Big assumptions, of course, but what's the harm of thinking ahead a little, especially with a comfortable division lead? Why not start to talk about the playoff pitching rotation? Who of the five starters will go to the bullpen, for example?

"This isn't an audition," Scioscia says.

He doesn't just talk it. His starting lineup against the Yankees on Monday was missing only Kendry Morales from the A-team. Morales is in a slump and Scioscia let him rest until the seventh inning, when he pinch-hit and blasted a towering home run.

See ya, slump.

The other guns were blaring too, right from the start.

Bobby Abreu singled with two out, Vladimir Guerrero doubled him home in the gap in right center and Torii Hunter hit the same spot to bring Guerrero in. First inning, Andy Pettitte slapped around. Angels led, 2-0.

This is why Angels fans have little to worry about. Their team, led by its manager, does all the worrying.

"Let's be honest. Crazy things can happen," says Gary Matthews Jr.

"Nothing is set in stone," says Jason Bulger.

"My dad always told me to only worry about the task at hand," says Hunter.

And then there is the standard, all together now: "Nobody's popping the champagne yet." Matthews, Bulger and Scioscia all said that in separate interviews.

So what does this mean?

It means that Scioscia is in control and that everybody has bought in. This is both a team and a cliche. Togetherness is mandated and practiced. All eyes are on the ball. Daydreaming is not allowed.

Nor is it as if the guy in control doesn't know what he is doing. Remember 2002? Yes, that World Series title. Same leader, same approach, ultimate results.

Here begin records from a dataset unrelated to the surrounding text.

Relaxed structures: In2AlN2As

In In2AlN2As, one In atom in 10 was replaced by Ge, Sn or Hg. All runs used one cell of 30 atoms, in which the atoms and the lattice relaxed.

In2AlN2As (Imm2), relaxed in r2SCAN:
{"group": "Imm2", "cell": {"a": 3.687, "b": 10.59, "c": 5.292}, "sites": [["Al", "2b", 0, 0.5, 0.0725], ["As", "2a", 0, 0, 0.2811], ["In", "4d", 0, 0.186, 0.9623], ["N", "4d", 0, 0.3418, 0.2358]]}

In2AlN2As (Imm2), relaxed in r2SCAN+SOC:
{"group": "Imm2", "cell": {"a": 3.687, "b": 10.589, "c": 5.29}, "sites": [["Al", "2b", 0, 0.5, 0.0725], ["As", "2a", 0, 0, 0.281], ["In", "4d", 0, 0.1859, 0.9624], ["N", "4d", 0, 0.3418, 0.2358]]}

In2AlN2As (Imm2), relaxed in HSE06:
{"group": "Imm2", "cell": {"a": 3.677, "b": 10.564, "c": 5.286}, "sites": [["Al", "2b", 0, 0.5, 0.0737], ["As", "2a", 0, 0, 0.2805], ["In", "4d", 0, 0.1862, 0.9618], ["N", "4d", 0, 0.3411, 0.2361]]}

Ge substituting for In in In2AlN2As (Imm2), 1 in 10, relaxed in r2SCAN:
30
Lattice="5.5381 -5.2953 2.6435 -5.5353 -5.2664 -2.5914 7.3821 0.0241 -5.2347" pbc="T T T"
As 3.616 -5.323 -6.729
In 3.72 -3.329 -5.063
In 3.703 -7.252 -4.981
In 7.423 -7.241 -4.996
In 7.337 -3.288 -5.028
N 9.465 -6.966 -3.95
N 9.215 -3.601 -3.862
N 1.855 -6.953 -3.809
N 5.565 -6.948 -3.808
N 1.893 -3.605 -3.813
N 5.511 -3.612 -3.817
Al 1.864 -5.283 -2.96
Al 5.557 -5.279 -2.954
Al 9.296 -5.286 -3.033
Al -1.858 -5.217 -2.909
In 1.855 -8.584 -2.356
In 1.817 -1.939 -2.402
In 5.527 -1.944 -2.394
In 5.567 -8.551 -2.316
As 7.444 -5.299 -1.479
As 0.017 -5.289 -1.438
As 3.708 -5.34 -1.379
As 11.05 -5.251 -1.405
N -0.244 -1.68 -1.353
N -0.007 -8.894 -1.213
N 3.671 -1.617 -1.225
N 3.697 -8.719 -0.998
Ge 3.692 -7.196 0.198
In 3.676 -3.273 0.211
Al 5.443 -5.302 2.216

Ge substituting for In in In2AlN2As (Imm2), 1 in 10, relaxed in PBEsol:
30
Lattice="5.5219 -5.2873 2.6361 -5.5194 -5.2604 -2.5878 7.3605 0.0224 -5.2232" pbc="T T T"
As 3.605 -5.321 -6.708
In 3.707 -3.322 -5.053
In 3.694 -7.25 -4.967
In 7.404 -7.236 -4.984
In 7.316 -3.28 -5.016
N 9.431 -6.968 -3.943
N 9.185 -3.589 -3.859
N 1.85 -6.953 -3.807
N 5.552 -6.947 -3.805
N 1.888 -3.591 -3.81
N 5.493 -3.599 -3.815
Al 1.859 -5.276 -2.963
Al 5.542 -5.271 -2.954
Al 9.267 -5.282 -3.035
Al -1.853 -5.214 -2.912
In 1.852 -8.57 -2.351
In 1.808 -1.939 -2.393
In 5.51 -1.946 -2.388
In 5.549 -8.537 -2.309
As 7.422 -5.29 -1.47
As 0.018 -5.282 -1.431
As 3.697 -5.329 -1.373
As 11.016 -5.241 -1.397
N -0.238 -1.687 -1.35
N -0.005 -8.875 -1.216
N 3.658 -1.626 -1.226
N 3.687 -8.707 -1.009
Ge 3.681 -7.19 0.194
In 3.666 -3.264 0.215
Al 5.428 -5.295 2.206

Ge substituting for In in In2AlN2As (Imm2), 1 in 10, relaxed in HSE06:
30
Lattice="5.5226 -5.2833 2.64 -5.5203 -5.2558 -2.5896 7.3621 0.0235 -5.2301" pbc="T T T"
As 3.606 -5.313 -6.721
In 3.711 -3.321 -5.055
In 3.692 -7.239 -4.973
In 7.401 -7.227 -4.989
In 7.317 -3.281 -5.022
N 9.438 -6.96 -3.947
N 9.189 -3.584 -3.861
N 1.85 -6.945 -3.806
N 5.549 -6.94 -3.806
N 1.888 -3.589 -3.811
N 5.496 -3.597 -3.815
Al 1.86 -5.271 -2.966
Al 5.542 -5.268 -2.959
Al 9.27 -5.274 -3.041
Al -1.853 -5.209 -2.916
In 1.849 -8.563 -2.351
In 1.813 -1.935 -2.398
In 5.513 -1.941 -2.389
In 5.551 -8.532 -2.313
As 7.423 -5.286 -1.476
As 0.017 -5.278 -1.435
As 3.698 -5.33 -1.373
As 11.019 -5.239 -1.404
N -0.24 -1.685 -1.352
N -0.008 -8.866 -1.213
N 3.661 -1.625 -1.226
N 3.686 -8.696 -1.003
Ge 3.682 -7.185 0.201
In 3.665 -3.265 0.214
Al 5.428 -5.29 2.204

Sn substituting for In in In2AlN2As (Imm2), 1 in 10, relaxed in r2SCAN:
30
Lattice="5.5646 -5.3076 2.6471 -5.5647 -5.3031 -2.638 7.4193 0.0046 -5.2844" pbc="T T T"
As 3.695 -5.326 -6.785
In 3.704 -7.282 -5.065
In 7.409 -7.273 -5.081
In 3.724 -3.355 -5.086
In 7.411 -3.334 -5.072
N 1.854 -6.989 -3.878
N 5.561 -6.987 -3.878
N 9.322 -6.986 -3.915
N 1.876 -3.635 -3.881
N 5.562 -3.635 -3.876
N 9.269 -3.623 -3.887
Al -1.856 -5.297 -3.004
Al 1.845 -5.314 -3.028
Al 5.582 -5.313 -3.024
Al 9.286 -5.297 -3.026
In 1.832 -8.645 -2.441
In 5.593 -8.638 -2.432
In 1.87 -1.977 -2.44
In 5.565 -1.974 -2.436
As 0.004 -5.302 -1.486
As 3.712 -5.277 -1.484
As 7.433 -5.322 -1.494
As 11.122 -5.308 -1.478
N -0.047 -1.677 -1.277
N -0.011 -8.931 -1.241
N 3.706 -8.883 -1.193
N 3.714 -1.664 -1.244
Sn 3.71 -7.249 0.194
In 3.699 -3.298 0.224
Al 5.546 -5.298 2.262

Sn substituting for In in In2AlN2As (Imm2), 1 in 10, relaxed in PBEsol:
30
Lattice="5.5492 -5.2988 2.64 -5.5496 -5.2954 -2.6325 7.399 0.004 -5.2719" pbc="T T T"
As 3.685 -5.32 -6.763
In 7.391 -7.265 -5.067
In 3.713 -3.347 -5.073
In 7.39 -3.324 -5.056
In 3.695 -7.276 -5.05
N 1.848 -6.989 -3.874
N 5.547 -6.985 -3.874
N 9.295 -6.984 -3.908
N 1.871 -3.621 -3.876
N 5.546 -3.622 -3.871
N 9.242 -3.609 -3.881
Al -1.851 -5.289 -3.004
Al 1.838 -5.307 -3.028
Al 5.568 -5.306 -3.024
Al 9.259 -5.29 -3.025
In 1.828 -8.63 -2.434
In 5.577 -8.622 -2.425
In 1.863 -1.98 -2.43
In 5.548 -1.977 -2.427
As 0.004 -5.292 -1.476
As 3.702 -5.26 -1.479
As 7.412 -5.316 -1.483
As 11.091 -5.301 -1.468
N -0.047 -1.683 -1.275
N -0.01 -8.908 -1.242
N 3.697 -8.864 -1.199
N 3.702 -1.671 -1.244
Sn 3.701 -7.237 0.19
In 3.689 -3.287 0.23
Al 5.531 -5.289 2.252

Sn substituting for In in In2AlN2As (Imm2), 1 in 10, relaxed in HSE06:
30
Lattice="5.5494 -5.2951 2.645 -5.5495 -5.2904 -2.6354 7.3989 0.0048 -5.2797" pbc="T T T"
As 3.683 -5.314 -6.776
In 3.694 -7.267 -5.056
In 7.389 -7.257 -5.072
In 3.715 -3.346 -5.078
In 7.39 -3.324 -5.064
N 1.848 -6.981 -3.875
N 5.545 -6.978 -3.875
N 9.302 -6.979 -3.915
N 1.872 -3.618 -3.878
N 5.548 -3.619 -3.873
N 9.243 -3.607 -3.885
Al -1.852 -5.284 -3.008
Al 1.84 -5.301 -3.033
Al 5.567 -5.3 -3.028
Al 9.261 -5.285 -3.033
In 1.827 -8.623 -2.434
In 5.578 -8.616 -2.425
In 1.864 -1.973 -2.434
In 5.55 -1.971 -2.43
As 0.004 -5.289 -1.481
As 3.702 -5.265 -1.478
As 7.414 -5.31 -1.489
As 11.091 -5.296 -1.473
N -0.052 -1.682 -1.28
N -0.012 -8.902 -1.241
N 3.696 -8.851 -1.188
N 3.704 -1.668 -1.244
Sn 3.701 -7.232 0.197
In 3.688 -3.288 0.228
Al 5.529 -5.286 2.252

Hg substituting for In in In2AlN2As (Imm2), 1 in 10, relaxed in r2SCAN:
30
Lattice="5.4215 -5.303 2.6922 -5.4205 -5.3108 -2.7102 7.2276 -0.0097 -5.4016" pbc="T T T"
As 3.651 -5.298 -6.887
In 3.605 -7.303 -5.229
In 7.218 -7.309 -5.207
In 3.615 -3.311 -5.211
In 7.237 -3.327 -5.225
N 1.806 -6.984 -3.986
N 5.393 -6.988 -3.989
N 1.796 -3.629 -3.983
N 5.432 -3.629 -3.986
N 9.04 -3.642 -3.966
N 8.903 -6.975 -3.901
Al -1.796 -5.325 -3.164
Al 5.404 -5.309 -3.152
Al 1.808 -5.303 -3.148
Al 9.011 -5.308 -3.11
In 1.812 -8.613 -2.499
In 5.406 -8.621 -2.516
In 1.821 -1.995 -2.51
In 5.428 -1.998 -2.512
As 0.002 -5.317 -1.501
As 3.603 -5.316 -1.514
As 7.183 -5.286 -1.485
As 10.855 -5.311 -1.508
N 3.613 -9.023 -1.381
N -0.003 -8.937 -1.275
N 3.64 -1.703 -1.269
N 0.139 -1.671 -1.197
Hg 3.618 -7.274 0.204
In 3.616 -3.348 0.187
Al 5.449 -5.304 2.277

Hg substituting for In in In2AlN2As (Imm2), 1 in 10, relaxed in PBEsol:
30
Lattice="5.3945 -5.298 2.6912 -5.3934 -5.3027 -2.7032 7.1916 -0.0066 -5.3938" pbc="T T T"
As 3.627 -5.29 -6.867
In 3.587 -7.298 -5.218
In 7.181 -7.304 -5.195
In 3.597 -3.301 -5.201
In 7.202 -3.316 -5.215
N 1.799 -6.981 -3.979
N 5.367 -6.985 -3.982
N 1.787 -3.612 -3.977
N 5.406 -3.613 -3.982
N 8.997 -3.629 -3.964
N 8.87 -6.975 -3.902
Al -1.787 -5.312 -3.158
Al 5.373 -5.299 -3.151
Al 1.805 -5.293 -3.147
Al 8.969 -5.301 -3.113
In 1.802 -8.593 -2.488
In 5.379 -8.599 -2.503
In 1.813 -1.993 -2.505
In 5.401 -1.998 -2.506
As 0.008 -5.312 -1.487
As 3.587 -5.324 -1.493
As 7.148 -5.278 -1.474
As 10.798 -5.3 -1.49
N 3.595 -8.989 -1.361
N -0.005 -8.918 -1.273
N 3.621 -1.703 -1.269
N 0.126 -1.678 -1.206
Hg 3.598 -7.28 0.222
In 3.598 -3.34 0.182
Al 5.415 -5.3 2.267

Hg substituting for In in In2AlN2As (Imm2), 1 in 10, relaxed in r2SCAN+SOC:
30
Lattice="5.4204 -5.3026 2.6911 -5.4193 -5.3098 -2.7078 7.2261 -0.009 -5.3982" pbc="T T T"
As 3.647 -5.298 -6.882
In 3.605 -7.302 -5.225
In 7.217 -7.308 -5.203
In 3.616 -3.311 -5.209
In 7.234 -3.326 -5.222
N 1.806 -6.983 -3.983
N 5.393 -6.988 -3.985
N 1.797 -3.628 -3.98
N 5.431 -3.628 -3.983
N 9.037 -3.641 -3.964
N 8.906 -6.975 -3.901
Al -1.796 -5.322 -3.158
Al 1.81 -5.302 -3.145
Al 5.403 -5.309 -3.148
Al 9.011 -5.308 -3.11
In 1.812 -8.612 -2.495
In 5.405 -8.619 -2.511
In 1.82 -1.994 -2.508
In 5.426 -1.997 -2.51
As 0.005 -5.317 -1.499
As 3.603 -5.317 -1.509
As 7.184 -5.286 -1.484
As 10.852 -5.309 -1.505
N 3.613 -9.018 -1.375
N -0.003 -8.936 -1.273
N 3.638 -1.701 -1.268
N 0.134 -1.672 -1.2
Hg 3.617 -7.268 0.202
In 3.614 -3.347 0.186
Al 5.444 -5.305 2.275

Hg substituting for In in In2AlN2As (Imm2), 1 in 10, relaxed in HSE06:
30
Lattice="5.4071 -5.2882 2.6905 -5.4059 -5.295 -2.7069 7.2082 -0.009 -5.3968" pbc="T T T"
As 3.638 -5.283 -6.875
In 3.596 -7.285 -5.22
In 7.199 -7.291 -5.197
In 3.605 -3.297 -5.203
In 7.219 -3.312 -5.216
N 1.802 -6.971 -3.984
N 5.379 -6.975 -3.986
N 1.791 -3.61 -3.981
N 5.418 -3.61 -3.985
N 9.016 -3.624 -3.964
N 8.885 -6.962 -3.903
Al -1.79 -5.306 -3.164
Al 1.807 -5.287 -3.155
Al 5.387 -5.293 -3.156
Al 8.986 -5.295 -3.116
In 1.807 -8.587 -2.492
In 5.391 -8.593 -2.508
In 1.816 -1.991 -2.502
In 5.413 -1.995 -2.506
As 0.01 -5.302 -1.494
As 3.593 -5.302 -1.507
As 7.163 -5.272 -1.481
As 10.824 -5.295 -1.502
N 3.604 -8.986 -1.374
N -0.003 -8.904 -1.274
N 3.631 -1.702 -1.268
N 0.132 -1.674 -1.202
Hg 3.607 -7.258 0.21
In 3.607 -3.334 0.189
Al 5.433 -5.291 2.267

The Angels are about to win their third straight division title and their fifth in six seasons. Last year, they won 100 games. With 12 to go this year, they are 90-60. This is the team that, earlier this season, had a starting lineup for one game with all nine hitters at .300 or above. And the slippage since has been slight.

That's unheard of in the big leagues. So rest easy, fans.

The hard part, of course, is what comes next, even though the Angels aren't talking about that. That would be, most likely, the Red Sox in the divisional playoffs. Everybody knows the history, kind of like you know where all the ghosts are in your attic.

1986 -- The Donnie Moore league championship series, the Angels one strike from the World Series and the Red Sox win.

2004 -- Three-game Red Sox sweep in the league divisional series.

2007 -- Same thing.

2008 -- Same result, except it takes four games.

Matthews slips only slightly off the play-'em-one-at-a-time edict in addressing the ghost.

"The only time the playoffs even came to mind," he says, "is when we were in Boston. That brought memories of goals not reached."

The Yankees began Monday with the best record in baseball at 95-55. They ended it at 95-56. Final score: Worrywarts 5, Bronx Bombers 2.

Joe Saunders pitched a beauty for 8 1/3 innings, beating Pettitte, and Brian Fuentes closed, as he is supposed to. Alex Rodriguez hit a homer for the Yankees, as he is supposed to.

When Fuentes shut the Yankees down, there were two men on and the tying run at the plate. Plenty of drama. The crowd on its feet. Kind of a playoff feel.

Oops, sorry, Mike.

Before the game, a reporter remarked to Tim Mead, the Angels' director of communications, that the extra seating is already up in the press box for the playoffs. Scioscia overheard and said, "Better not be." Mead says they are just doing a test run for next year's All-Star game. Scioscia smiled, appreciating good scrambling.

The lines to buy playoff tickets will soon be getting longer at Angel Stadium ticket offices.

They may have to bring Scioscia in a back door.